Wittgenstein's States of Affairs

What did you say? And what did you mean by it?

Moderators: AMod, iMod

Wyman
Posts: 974
Joined: Sat Jan 04, 2014 2:21 pm

Re: Wittgenstein's States of Affairs

Post by Wyman »

Wyman wrote:
Impenitent wrote:
Justification (and validation for truth conditions) for claims comes from empirical evidence... e.g. "it is raining" is justified when raining is observed...

-Imp
Right, this is easy to state, but hard to defend, which I think is what Wittgenstein was trying to do.

Hume defended it effectively

-Imp
How did Hume defend it? And don't give a link to Hume's Treatise or some commentary. This is a discussion. I could counter with - 'yeah, but then Kant came along' and give a link to his Critique. We were actually discussing Wittgenstein, if you remember.

Putting all that aside, Hume seems not to have defended the idea as to how we make true statements about experience (how propositions relate to experience to produce truth or falsehood). The way I read him (and I concede I'm no expert), is he starts with the assumption that experience 'gives us' true statements, or allows us to make true statements through observation. Hence, he starts by stating that experience is made up of impressions and ideas. They differ in degree of clarity. By 'impression,' he seems to imply that we are able to passively receive information from the world. And since some of these impressions are so clear (unlike ideas), they are true. But he does not explain or explore this idea. When you read the Treatise, 'impression' is left frustratingly ill-defined.

I think, to a great extent, Wittgenstein and the logical positivists attempted to take up from where Hume left off, by actually defining and analyzing experience (Hume's 'Impressions'), rather than relying on his assumptions. Of course, they found it very difficult and perhaps impossible. Which is the part of the story I am taking up, since I think it is what Wittgenstein was doing in the Tractatus.

So starting at the beginning: You have the world and you have language (because we are in search of how a proposition may be 'true' of the world). How do you relate language to the world to create a 'true' statement about the world? One possibility could be to break it down into a foundational language - perhaps the language of particle physics - in which there is a one to one correspondence between the elements of the language and the objects represented. Is this even theoretically possible?
Impenitent
Posts: 4380
Joined: Wed Feb 10, 2010 2:04 pm

Re: Wittgenstein's States of Affairs

Post by Impenitent »
══════════
> **ACTIVITY**
Use the forum thread on Wittgenstein's States of Affairs to answer these:
(a) Which two moderators are listed?
(b) According to Wyman, in what do impressions and ideas differ for Hume?
(c) What does Wyman suggest the foundational language could perhaps be?

> **DATA**
══════════
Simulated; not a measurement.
{"formula": "MgCdTe2", "space_group": "Cm", "property": "point defect", "of": {"defect": "F on Te's site", "site": ["Te", "2a", 0.065, 0, 0.6922]}, "method": {"name": "r²SCAN+rVV10 supercell at one k-point, searched from several starting structures in PBEsol, corrected for its size, and set against HSE06's band edges", "program": "VASP 6.6.1, with our DFT code for the band edges and the permittivity, and pydefect 0.10.1 for the correction", "known_error": "Twenty donors' levels were 0.15 eV from measured ones on average, but the seven deeper than 0.1 eV were 0.4 off and the worst 1.4; formation energies were 0.5 eV off for Schottky and Frenkel pairs, nearly all in halides, and a like calculation of neutral oxygen vacancies was 0.8 eV off."}, "notes": ["Charges from +1 to −3 were calculated, in a supercell of 48 atoms whose images lie 12.1 Å apart. There, at one mean-value k-point, away from Γ, VASP relaxed 22 defect structures with PBEsol, and then, with r²SCAN+rVV10, the best at each charge that the defect held. A relaxation stops, often at its first step in the second functional, once it is predicted to gain under 4 meV more in the first or 8 meV in the second, and that gain is counted. One that runs out of steps may have up to 50 meV left. The size correction (after Kumagai and Oba) uses a static permittivity of 8.6 to 8.7 by axis. Of three sites it is on the one that is lowest at a charge of +1, by 0.43 and 0.79 eV in PBEsol. Its other charges were started only there, and on another site its levels may differ. Of the four sites that Te has, only three were calculated.", "F₂ is taken as no richer than at 1000 K and 1 bar, and all else is at 0 K.", "The remaining notes are on the crystal's structure and ground state.", "The gap in r²SCAN+rVV10 is typically 20 to 30% too narrow, by our tests.", "With spin–orbit coupling a gap in r²SCAN+rVV10 is usually too narrow, so it needn't be nearer the real one than the gap without."], "caution": "Some of these results are doubtful; see the notes after them.", "structure": {"cell": {"a": 15.197, "b": 4.586, "c": 7.92, "beta": 100.07}, "sites": [["Mg", "2a", 0, 0, 0], ["Mg", "2a", 0.2507, 0, 0.7508], ["Cd", "2a", 0.5011, 0, 0.5003], ["Cd", "2a", 0.7504, 0, 0.2471], ["Te", "2a", 0.065, 0, 0.6922], ["Te", "2a", 0.3123, 0, 0.4398], ["Te", "2a", 0.5613, 0, 0.1826], ["Te", "2a", 0.814, 0, 0.9322]], "relaxed_in": "r²SCAN+rVV10", "starting_structure": "a calculated one from the Alexandria database"}, "values": {"host_band_gap_eV": 2.39, "stable_charges": [1, -1], "transition_levels": [{"charges": "+1/-1", "above_valence_band_eV": 1.55, "below_conduction_band_eV": 0.84}], "formation_energy_with_fermi_level_at_valence_band_top_eV": {"+1": 0.52, "-1": 3.62, "-2": 6.25, "-3": 9.14}, "formation_energy_with_fermi_level_in_mid_gap_eV": 1.71, "growth_for_these_energies": {"favours_the_defect": "most", "chemical_potentials_from_elements_at_0_K_eV": {"F": -5.3, "Te": -1.03}, "in_equilibrium_with": ["elemental Cd", "solid CdTe from the Materials Project", "solid MgTe from the Materials Project", "solid MgF₂ from the Materials Project"]}}, "ground_state": {"method": "r²SCAN+rVV10", "program": "our DFT code", "energy_above_hull_meV_per_atom": 2, "magnetic_order": "none"}, "notes_on_the_results": {"notes": ["Aligned by the mean electrostatic potential, HSE06's valence-band top lies 0.25 eV below r²SCAN+rVV10's, and its conduction-band bottom 0.10 eV above r²SCAN+rVV10's, whose gap is 2.04 eV with the supercell's settings. These values leave out spin–orbit coupling, which narrows the ground state's gap by 0.25 eV. Unless it is said below, a deep level stays put while those edges move, so its depth changes by that edge's shift.", "The level (+1/−1) takes more than one electron at once (negative U), and there the charge 0 lies 0.17 eV higher with its electron self-trapped (and its self-interaction taken out).", "At a charge of +1, it has 2 Mg at 1.91 Å, where Te had 2 Mg at 2.78 Å and 2 Cd at 2.83 Å (of which 2 Cd are now 4.22 to 4.29 Å away), and lies 1.1 Å off the site, and 2 Cd atoms have moved 0.7 Å away from the defect's site. At a charge of −1, it has 2 Mg at 1.90 Å, where Te had 2 Mg at 2.78 Å and 2 Cd at 2.83 Å (of which 2 Cd are now 3.34 to 3.46 Å away), and lies 1.4 Å off the site, and one Cd atom has moved 1.1 Å towards the defect's site.", "At a charge of −3 it or the atoms near it can rearrange, but the best such structure that was found misses being stable by 0.74 eV where it comes nearest: it has 2 Mg at 1.86 to 1.93 Å, where Te had 2 Mg at 2.78 Å and 2 Cd at 2.83 Å (of which 2 Cd are now 3.39 Å away), and lies 2.0 Å off the site, and 2 Cd atoms have moved 1.1 Å towards the defect's site.", "These energies put the crystal 2 meV per atom above its competing phases of other formulas, which is within the functional's error, so it is taken as level with them, which narrows the chemical potentials' range or fixes them.", "The following capture's numbers are only for information, and aren't settled, since one of its two states is never stable. At a charge of 0 the defect can capture a hole from the valence-band top, which frees 1.72 eV. The atoms then move, by 11.9 amu^½ Å in mass-weighted distance, and give 0.81 eV to phonons, so the emission peaks at 0.91 eV. Of that relaxation, 0.09 eV is the correction for the cell's size, mostly for the ions' polarisation beyond it. The motion and its forces are only those within the cell. By the forces that set off that motion, the phonons' mean energy is 14 meV, and so the Huang–Rhys factor is 59. That makes the band 0.25 eV wide at half its height in the cold, and 0.49 eV at 300 K. The two states' parabolas cross 0.25 eV up, which is the classical barrier to capture without light. Any error in HSE06's gap passes into these energies. This capture is at the level (+1/0), 1.72 eV above the valence-band top and 0.67 eV below the conduction-band bottom. That isn't among the levels above, since the state at a charge of 0 misses being stable by 0.17 eV where it comes nearest. In that state the electron traps itself. 42% of its orbital is on one Cd, with 32% in all on three Te nearby. The Cd's 3 bonds to Te, of 2.75 Å, lengthen by 0.18 Å. The Cd moves 1.05 Å relative to those neighbours.", "With the Fermi level at the valence-band top, the formation energy is 2.23 eV at a charge of 0. By these runs that charge is never stable.", "The size correction reaches 2.0 eV, so the energy at a charge of −3 is less sure. Only the nearest neighbours are listed, so longer bonds may be left out."]}, "run_times": {"this_property": ["Our DFT code, r²SCAN single point, 2 runs (8 atoms): 9 s (36 k-points) and 25 s (128 k-points) on 4 vCPUs.", "Our DFT code, r²SCAN single point with band energies (8 atoms, 36 k-points, bands at 100 k-points): 13 s on 16 vCPUs (AMD EPYC).", "Our DFT code, r²SCAN single point with band energies, 4 runs (8 atoms): from 8 s (36 k-points, bands at 10 k-points) to 24 s (80 k-points, bands at 4 k-points) on 4 vCPUs (AMD EPYC), summing to 51 s.", "Our DFT code, HSE06 single point with band energies (8 atoms, 36 k-points, bands at 1 k-point): 64 s on 16 vCPUs (AMD EPYC).", "Our DFT code, r²SCAN DFPT Γ-point phonons, permittivity and Born charges with their ground state (8 atoms, 72 k-points, further k-points of its own for the field's response): 1.8 min on 16 vCPUs (AMD EPYC).", "pydefect, finite-size charge corrections, 27 runs: 2 to 3 s each on 4 vCPUs (AMD EPYC), summing to 62 s.", "Its runs, timed or not, include those on the perfect crystal, and any on an element, but not those behind its hull of competing phases."]}}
══════════
> **RESPONSE FOR THIS EXERCISE**
(a) AMod and iMod
(b) Degree of clarity
(c) The language of particle physics